By STEVEN HERBERT
City News Service
Backers of an initiative that would divide California into six states will gather signatures at 143 locations throughout the state today and Sunday in an attempt to put the measure on the November 2016 ballot.
“California has grown ungovernable — be it Arnold Schwarzenegger or Jerry Brown as governor — (and) the problems we face are too ingrained to be fixed in Sacramento,” Anna Morris of Six Californias told City News Service.
“We need to reboot and the Six Californias initiative would bring government much closer to the people.”
Venture capitalist Tim Draper said he wrote the initiative because he “wanted people to have a choice, to be local to their state government and to be able to get a refresh so that schools, streets and waterways could improve, poverty would decrease and businesses would want to keep jobs here.”
Joe Rodota, a co-founder of OneCalifornia, a committee opposing the initiative, said “it has negative implications that could cost California’s businesses and taxpayers tens of billions of dollars.”

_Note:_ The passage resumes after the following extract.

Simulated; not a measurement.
{"formula": "AgS2O6F2", "space_group": "P2_1/c", "property": "orbital make-up of the electronic states", "method": {"name": "r²SCAN, with Löwdin's projections of the states", "program": "our DFT code", "known_error": "In our tests on 61 crystals, our DFT code and VASP agreed within 0.05 eV on a centre and 1 point on a share nine times in ten, but another choice of orbitals often changes a share by 10 to 60% of itself, and typically moves a centre by 0.1 eV, or by 0.3 for an early metal's d and 0.7 for a metal's p."}, "notes": ["Our DFT code projects the states on free atoms' orbitals, made orthogonal by Löwdin's method, and our own script averages over energy, so counts and shares are approximate.", "A shell's centre is the mean energy of the middle 80% of its filled states, over all its element's atoms, and its marks are the means around their 10% and 90% points. Its count includes its share of the bonds, so a formally empty shell has one too.", "What a shell has below the lowest energy that is counted, as in the 2s bands of N, O and F, is left out, so its count can be short.", "Energies are from the valence-band top, and states are counted down to −12 eV. A shell may have gaps between its marks, so its centre is a mean and needn't be a level. Weight in a distant band can pull a mark far out, and the centre too.", "The shares of the highest filled and the lowest empty state are means over any states that are degenerate with them. Those within 0.3 eV can differ, since a flatter band nearby can outweigh that state.", "The rest of the states lies in shells that aren't named, such as most elements' outer s, or in no orbital, as between the atoms. Most metals' empty p shells aren't projected on, so their neighbours' counts and shares take in part of that weight.", "The remaining notes are on the crystal's structure and ground state.", "r²SCAN can choose the wrong magnetic order, or give one to a crystal that really has none."], "caution": "The crystal's structure or ground state is in some doubt; see the notes after the results.", "structure": {"cell": {"a": 10.24, "b": 7.819, "c": 8.965, "beta": 113.46}, "sites": [["Ag", "2a", 0, 0, 0], ["Ag", "2d", 0.5, 0, 0.5], ["S", "4e", 0.1467, 0.2193, 0.3306], ["S", "4e", 0.344, 0.7344, 0.2034], ["O", "4e", 0.0255, 0.2045, 0.174], ["O", "4e", 0.1465, 0.1186, 0.9108], ["O", "4e", 0.2101, 0.6906, 0.6798], ["O", "4e", 0.282, 0.1744, 0.3311], ["O", "4e", 0.3515, 0.6641, 0.0567], ["O", "4e", 0.4709, 0.6641, 0.7957], ["F", "4e", 0.114, 0.0833, 0.4392], ["F", "4e", 0.3585, 0.5747, 0.3134]], "relaxed_in": "r²SCAN", "starting_structure": "a calculated one from the Materials Project"}, "values": {"filled_shells": {"Ag 4d": {"electrons_per_atom": 9.4, "centre_eV": -2.47, "lower_mark_eV": -4.9, "upper_mark_eV": -0.9}, "S 3p": {"electrons_per_atom": 1.3, "centre_eV": -6.76, "lower_mark_eV": -8.9, "upper_mark_eV": -3.1}, "O 2p": {"electrons_per_atom": 4.8, "centre_eV": -3.48, "lower_mark_eV": -7.3, "upper_mark_eV": -1.1}, "F 2p": {"electrons_per_atom": 5.4, "centre_eV": -5.4, "lower_mark_eV": -9.3, "upper_mark_eV": -2.8}}, "shares_within_0.3_eV_of_the_valence_band_top_percent": {"O 2p": 67, "Ag 4d": 29, "the rest": 3}, "shares_within_0.3_eV_of_the_conduction_band_bottom_percent": {"Ag 4d": 50, "O 2p": 44, "S 3p": 1, "the rest": 5}, "shares_of_the_highest_filled_state_percent": {"O 2p": 72, "Ag 4d": 26, "the rest": 2}, "shares_of_the_lowest_empty_state_percent": {"Ag 4d": 57, "O 2p": 36, "S 3p": 1, "F 2p": 1, "the rest": 5}, "other_spins_edge_below_the_valence_band_top_eV": 0.29, "other_spins_edge_above_the_conduction_band_bottom_eV": 4.47, "top_and_bottom_have_opposite_spins": true}, "ground_state": {"method": "r²SCAN", "program": "our DFT code", "energy_above_hull_meV_per_atom": 0, "magnetic_order": "ferromagnetic", "kind_of_order_is_decided_in_this_method": false}, "notes_on_the_results": {"notes": ["The remaining notes are on the crystal's structure and ground state.", "The magnetic order is undecided, since the lowest states are too close to rank with confidence.", "Without a U, the gap in r²SCAN of a compound with moments on an open d shell can be several times too narrow."]}, "run_times": {"this_property": ["Our DFT code, r²SCAN single point with density of states (44 atoms, 48 k-points, 294-point k-mesh for the density of states, spin-polarised): 4.4 min on 16 vCPUs (AMD EPYC)."]}}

Rodota estimated the cost of documenting and dividing the assets and liabilities of California into six pieces would cost billions of dollars and take decades.
“That would be the greatest single misuse of time and money in the history of California,” said Rodota, a cabinet secretary under then-Gov. Pete Wilson.
Rodota said effects of splitting the state would include forcing families with children attending a University of California campus that is not in the new state which they would be assigned to pay out-of-state tuition and businesses having to file multiple state income tax returns if they had operations and employees in various states that were previously all part of California.
If voters approve the Six Californias initiative and Congress agrees to admit five new states, West California would consist of Los Angeles, Ventura, Santa Barbara and San Luis Obispo counties.
South California would consist of Orange, Riverside, San Diego, San Bernardino and Imperial counties.
The eight coastal and adjacent counties from Monterey County to San Francisco would form Silicon Valley.
The 14 inland counties from Kern to San Joaquin, Calaveras and Alpine would form Central California.
The 13 counties from the Pacific Ocean to the Nevada border from Marin and Sonoma counties to Sierra, Nevada, Placer and El Dorado counties would form North California.
The state’s 14 northernmost counties would form the state of Jefferson, taking the name from the proposed state under a short-lived 1941 effort that would have combined California’s Del Norte, Siskiyou and Modoc counties with four in Oregon.
(County voters could approve reassignment to a different new state if the second state approves.)
The initiative’s backers need to submit valid signatures from 807,615 registered voters — 8 percent of the total votes cast for governor in the 2010 general election — by July 18 to qualify the measure for the November 2016 ballot, according to the Secretary of State’s Office.
“We are well on our way to getting there,” Morris said.
The locations of the signature-gathering sites can be found on the initiative’s website, sixcalifornias.info.